Implementation:Online ml River Ensemble Boosting
| Knowledge Sources | |
|---|---|
| Domains | Online_Learning, Ensemble_Methods, Boosting |
| Last Updated | 2026-02-08 16:00 GMT |
Overview
Online boosting classifiers that adaptively weight training instances using Poisson-distributed resampling for sequential learning.
Description
This module implements three boosting variants: AdaBoostClassifier (basic online boosting), ADWINBoostingClassifier (with drift detection), and BOLEClassifier (optimized ordering). All use Poisson(lambda) resampling where lambda adapts based on model performance. AdaBoost updates lambda based on correctness, increasing for errors and decreasing for successes. ADWINBoosting adds drift detection to replace poorly performing models. BOLE reorders model training, prioritizing worst performers and adjusting lambda based on prediction correctness, creating a "rich get richer" dynamic for better models.
Usage
Use AdaBoostClassifier for basic online boosting with any base classifier. Choose ADWINBoostingClassifier when concept drift is expected, as it automatically detects and adapts to changes. Use BOLEClassifier for imbalanced datasets or when you want more sophisticated model ordering. All three work well with decision trees as base learners and can significantly improve performance over single models.
Code Reference
Source Location
- Repository: Online_ml_River
- File: river/ensemble/boosting.py
Signature
class AdaBoostClassifier(base.WrapperEnsemble, base.Classifier):
def __init__(self, model: base.Classifier, n_models=10, seed: int | None = None):
super().__init__(model, n_models, seed)
self.wrong_weight: collections.defaultdict = collections.defaultdict(int)
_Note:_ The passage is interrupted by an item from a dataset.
Computed values

Within DFT (PBEsol), HgInGaTe₄ (space group Aem2, #39) is found to have a lattice constant a of 8.651 Å, a lattice constant b of 8.610 Å, a lattice constant c of 12.28 Å, a density of 6.506 g/cm³ and a mean distance to the nearest neighbour of 2.700 Å. ordered In₀.₅Al₀.₅Sb (space group R3m, #160) (at 1.5 GPa) was studied in DFT (PBE), where its lattice constant a equals 4.496 Å, its lattice constant c equals 22.04 Å, its density equals 4.975 g/cm³, its mean distance to the nearest neighbour equals 2.711 Å, its shortest distance from Al to its first shell of neighbours equals 2.665 Å and its longest distance from Al to its first shell of neighbours equals 2.719 Å. brookite TiO2 (space group Pbca) (-3% uniaxial strain along [010]) was studied in DFT (PBE), where its lattice constant a equals 5.240 Å, its lattice constant b equals 8.986 Å, its lattice constant c equals 5.558 Å, its density equals 4.054 g/cm³, its mean distance to the nearest neighbour equals 1.884 Å and its shortest distance from O to its first shell of neighbours equals 1.866 Å. When TiO2 (oP24, Pbca) is measured, a = 9.19 Å (on the paper's own axes). When unstrained TiO2 (brookite, Pbca) is measured, the density is 4.17 g/cm³ (theoretical density). Within DFT (PBEsol), Ag₂PbHfS₄ (space group C2/m, #12) is found to have a lattice constant a of 13.59 Å, a lattice constant b of 3.722 Å, a lattice constant c of 7.269 Å, a density of 6.878 g/cm³, a mean distance to the nearest neighbour of 2.612 Å and a β of the conventional cell of 106.6 °. NbMoN₂ (space group P3̄m1, #164) (at 10 GPa) was studied in DFT (r2SCAN), where its lattice constant a equals 2.859 Å, its lattice constant c equals 5.715 Å, its density equals 8.900 g/cm³, its mean distance to the nearest neighbour equals 2.175 Å, its shortest distance from Nb to its first shell of neighbours equals 2.201 Å and its longest distance from Nb to its first shell of neighbours equals 2.201 Å. tantalum tetratelluride (TaTe₄) (space group P4/mcc, #124) was studied in DFT (r2SCAN), where its lattice constant a equals 6.615 Å, its lattice constant c equals 6.922 Å, its density equals 7.582 g/cm³ and its mean distance to the nearest neighbour equals 2.892 Å. In experiments on it, a = 6.51, c = 6.81 Å (powder X-ray diffraction). Within DFT-LDA, AgCuCr2Se4 (space group Cm) is found to have a lattice constant a of 13.11 Å, a lattice constant b of 3.648 Å, a lattice constant c of 6.356 Å, a density of 6.545 g/cm³, a mean distance to the nearest neighbour of 2.414 Å and a β of the conventional cell of 99.33 °. MoNiCuAl (space group Pmmm, #47) (-1% biaxial strain in the (001) plane) was studied in DFT (PBEsol), where its lattice constant a equals 3.621 Å, its lattice constant b equals 3.660 Å, its lattice constant c equals 3.846 Å, its density equals 7.986 g/cm³, its mean distance to the nearest neighbour equals 2.574 Å and its shortest distance from Cu to its first shell of neighbours equals 2.574 Å. Within DFT (PBEsol), Ni₃ISn₂N (space group R3m, #160) is found to have a lattice constant a of 5.783 Å, a lattice constant c of 12.35 Å, a density of 7.723 g/cm³ and a mean distance to the nearest neighbour of 2.097 Å. Within DFT (r2SCAN), YAl3O6 (space group R3) (+2.4% uniaxial strain along [0001]) is found to have a lattice constant a of 4.999 Å, a lattice constant c of 13.50 Å, a density of 4.534 g/cm³, a mean distance to the nearest neighbour of 1.907 Å, a shortest distance from Al to its first shell of neighbours of 1.854 Å and a longest distance from Al to its first shell of neighbours of 2.002 Å. Within PBE+D3(BJ), P-gold monobromide (+0.8% biaxial strain in the (001) plane) is found to have a lattice constant a of 4.239 Å, a lattice constant c of 12.22 Å, a density of 8.379 g/cm³, a mean distance to the nearest neighbour of 2.480 Å, a shortest distance from Au to its first shell of neighbours of 2.480 Å and a longest distance from Au to its first shell of neighbours of 2.480 Å. In the lab, unstrained AuBr (P42/ncm) shows a = 4.296, c = 12.146 Å (diffraction). In the lab, unstrained AuBr (phase not stated) shows a density of 7.9 g/cm³. Within DFT (PBEsol), LaCrGe₃ (space group P6₃/mmc, #194) (-2% biaxial strain in the (0001) plane) is found to have a lattice constant a of 6.004 Å, a lattice constant c of 5.713 Å, a density of 7.613 g/cm³, a mean distance to the nearest neighbour of 2.562 Å, a shortest distance from Cr to its first shell of neighbours of 2.449 Å and a longest distance from Cr to its first shell of neighbours of 2.449 Å. When unstrained LaCrGe3 (P63/mmc) is measured, a = 6.2, c = 5.766 Å (single crystal, 295 K, single-crystal X-ray diffraction). AgAu₆In₅ (space group P3m1, #156) was studied in DFT (PBEsol), where its lattice constant a equals 3.161 Å, its lattice constant c equals 27.70 Å, its density equals 12.92 g/cm³ and its mean distance to the nearest neighbour equals 2.866 Å. MnP-type nickel germanide was studied in DFT (PBEsol), where its lattice constant a equals 5.327 Å, its lattice constant b equals 3.430 Å, its lattice constant c equals 5.745 Å, its density equals 8.309 g/cm³, its mean distance to the nearest neighbour equals 2.325 Å and its shortest distance from Ge to its first shell of neighbours equals 2.325 Å. In the lab, NiGe (Pnma) shows a = 5.381, b = 3.428, c = 5.811 Å (on the paper's own axes). Within DFT (PBEsol), Ti₄CN₃ (space group Pmmm, #47) (+3% biaxial strain in the (001) plane) is found to have a lattice constant a of 3.079 Å, a lattice constant b of 4.344 Å, a lattice constant c of 5.884 Å, a density of 5.180 g/cm³, a mean distance to the nearest neighbour of 2.125 Å and a shortest distance from Ti to its first shell of neighbours of 2.119 Å. zirconium(IV) sulfide (ZrS₂) (space group Pca2₁, #29) (+1.5% uniaxial strain along [100]) was studied in DFT (PBEsol), where its lattice constant a equals 6.472 Å, its lattice constant b equals 5.980 Å, its lattice constant c equals 6.054 Å, its density equals 4.404 g/cm³, its mean distance to the nearest neighbour equals 2.524 Å and its shortest distance from Zr to its first shell of neighbours equals 2.484 Å. When unstrained ZrS2 (phase not stated) is measured, the density is 3.87 g/cm³ (hexagonal). Within DFT (PBE), La₉Y₂Fe₄In₉ (space group Cmmm, #65) is found to have a lattice constant a of 15.14 Å, a lattice constant b of 22.33 Å and a lattice constant c of 3.814 Å. ordered In₁.₅Al₀.₅O₃ (space group R3, #146) (-1.6% biaxial strain in the (0001) plane) was studied in DFT-LDA, where its lattice constant a equals 5.209 Å, its lattice constant c equals 14.15 Å, its density equals 7.003 g/cm³, its mean distance to the nearest neighbour equals 1.965 Å, its shortest distance from In to its first shell of neighbours equals 2.073 Å and its longest distance from In to its first shell of neighbours equals 2.249 Å. shandite (Ni₃Pb₂S₂) was studied in DFT (r2SCAN), where its lattice constant a equals 5.633 Å, its lattice constant c equals 13.60 Å, its density equals 8.725 g/cm³, its mean distance to the nearest neighbour equals 2.349 Å, its shortest distance from S to its first shell of neighbours equals 2.167 Å and its longest distance from S to its first shell of neighbours equals 2.167 Å. In the lab, it shows a = 5.576, c = 13.658 Å (β, shandite, 298 K, natural specimen, X-ray diffraction) and a density of 8.72 g/cm³ (shandite). Within DFT (PBE), ordered In₀.₇₅Ga₀.₂₅Sb (space group Cm, #8) (-1% biaxial strain in the (001) plane) is found to have a lattice constant a of 15.16 Å, a lattice constant b of 4.582 Å, a lattice constant c of 8.050 Å, a density of 5.428 g/cm³, a mean distance to the nearest neighbour of 2.774 Å and a shortest distance from Sb to its first shell of neighbours of 2.686 Å. CaLa₂CrO₆ (space group R3̄, #148) was studied in DFT (PBEsol), where its lattice constant a equals 5.783 Å, its lattice constant c equals 13.39 Å, its density equals 5.985 g/cm³ and its mean distance to the nearest neighbour equals 2.039 Å. Within DFT (PBEsol), WMo3N4 (space group P2/m) is found to have a lattice constant a of 4.905 Å, a lattice constant b of 2.835 Å, a lattice constant c of 5.663 Å, a density of 11.13 g/cm³, a mean distance to the nearest neighbour of 2.159 Å and a β of the conventional cell of 90.02 °. Within DFT (PBEsol), disilicon dinitride oxide (Si₂N₂O) (space group Cmc2₁, #36) (-2% biaxial strain in the (010) plane) is found to have a lattice constant a of 8.743 Å, a lattice constant b of 5.564 Å, a lattice constant c of 4.768 Å, a density of 2.869 g/cm³, a mean distance to the nearest neighbour of 1.659 Å and a shortest distance from Si to its first shell of neighbours of 1.624 Å. Experimentally, Si2N2O (Cmc21) has a = 8.871, b = 5.491, c = 4.85 Å (diffraction, on the paper's own axes). Experimentally, unstrained Si2N2O (Cmc21) has a density of 2.8 g/cm³ (theoretical (fully dense) density). Within PBE+D3(BJ), TiSn₃Se₈ (space group P3̄m1, #164) is found to have a lattice constant a of 3.767 Å, a lattice constant c of 23.82 Å, a density of 5.876 g/cm³ and a mean distance to the nearest neighbour of 2.685 Å.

self.correct_weight: collections.defaultdict = collections.defaultdict(int)
class ADWINBoostingClassifier(AdaBoostClassifier):
def __init__(self, model: base.Classifier, n_models=10, seed: int | None = None):
super().__init__(model, n_models, seed)
self._drift_detectors = [drift.ADWIN() for _ in range(self.n_models)]
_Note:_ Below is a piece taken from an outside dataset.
First-principles data

| compound | symmetry | case | theory | remark | result |
|---|---|---|---|---|---|
| beta-Ga2O3 | C2/m | N on O's site, on the O site with 3 Ga neighbours at a mean 1.91 Å, net spin 1 μB at charge +2 and 0 μB at charge +1, in a metastable form at charge +1 | HISS + one-dimensional multiphonon theory with HSE06 coupling | the host also self-traps holes; the repulsion is overstated; such values missed their lab check badly, and real capture can be far faster | direct multiphonon hole capture cross-section at 300 K, charge state +1 4.6e-21 cm² |
| gas-phase ligand-exchange reaction BF<sub>3</sub> + BCl<sub>3</sub> → BClF<sub>2</sub> + BCl<sub>2</sub>F | - | - | PBE0-D3(BJ)//ωB97X-D3(BJ) | not checked against measurements | heat of reaction ΔH at 298 K 5.7 kJ mol⁻¹ |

class BOLEClassifier(AdaBoostClassifier):
def __init__(
self, model: base.Classifier, n_models=10, seed: int | None = None, error_bound=0.5
):
super().__init__(model=model, n_models=n_models, seed=seed)
self.error_bound = error_bound
self.order_position = [i for i in range(n_models)]
self.instances_seen = 0
Import
from river import ensemble
I/O Contract
Parameters
| Parameter | Type | Default | Description |
|---|---|---|---|
| model | Classifier | required | Base classifier to boost |
| n_models | int | 10 | Number of models in ensemble |
| seed | int or None | None | Random seed for reproducibility |
| error_bound | float | 0.5 | Error threshold for BOLE voting (BOLE only) |
Attributes
| Attribute | Type | Description |
|---|---|---|
| wrong_weight | defaultdict | Cumulative error weights per model |
| correct_weight | defaultdict | Cumulative correct weights per model |
| models | list | Ensemble of base classifiers |
Input/Output
| Method | Input | Output |
|---|---|---|
| learn_one | x: dict, y: Any | None |
| predict_proba_one | x: dict | dict[Any, float] |
Usage Examples
# AdaBoostClassifier
from river import datasets
from river import ensemble
from river import evaluate
from river import metrics
from river import tree
dataset = datasets.Phishing()
metric = metrics.LogLoss()
model = ensemble.AdaBoostClassifier(
model=(
tree.HoeffdingTreeClassifier(
split_criterion='gini',
delta=1e-5,
grace_period=2000
)
),
n_models=5,
seed=42
)
evaluate.progressive_val_score(dataset, model, metric)
# LogLoss: 0.370805
# ADWINBoostingClassifier
from river import preprocessing
dataset = datasets.Phishing()
model = ensemble.ADWINBoostingClassifier(
model=(
preprocessing.StandardScaler() |
linear_model.LogisticRegression()
),
n_models=3,
seed=42
)
metric = metrics.F1()
evaluate.progressive_val_score(dataset, model, metric)
# F1: 87.61%
# BOLEClassifier
from river import drift
dataset = datasets.Elec2().take(3000)
model = ensemble.BOLEClassifier(
model=drift.DriftRetrainingClassifier(
model=tree.HoeffdingTreeClassifier(),
drift_detector=drift.binary.DDM()
),
n_models=10,
seed=42
)
metric = metrics.Accuracy()
evaluate.progressive_val_score(dataset, model, metric)
# Accuracy: 93.63%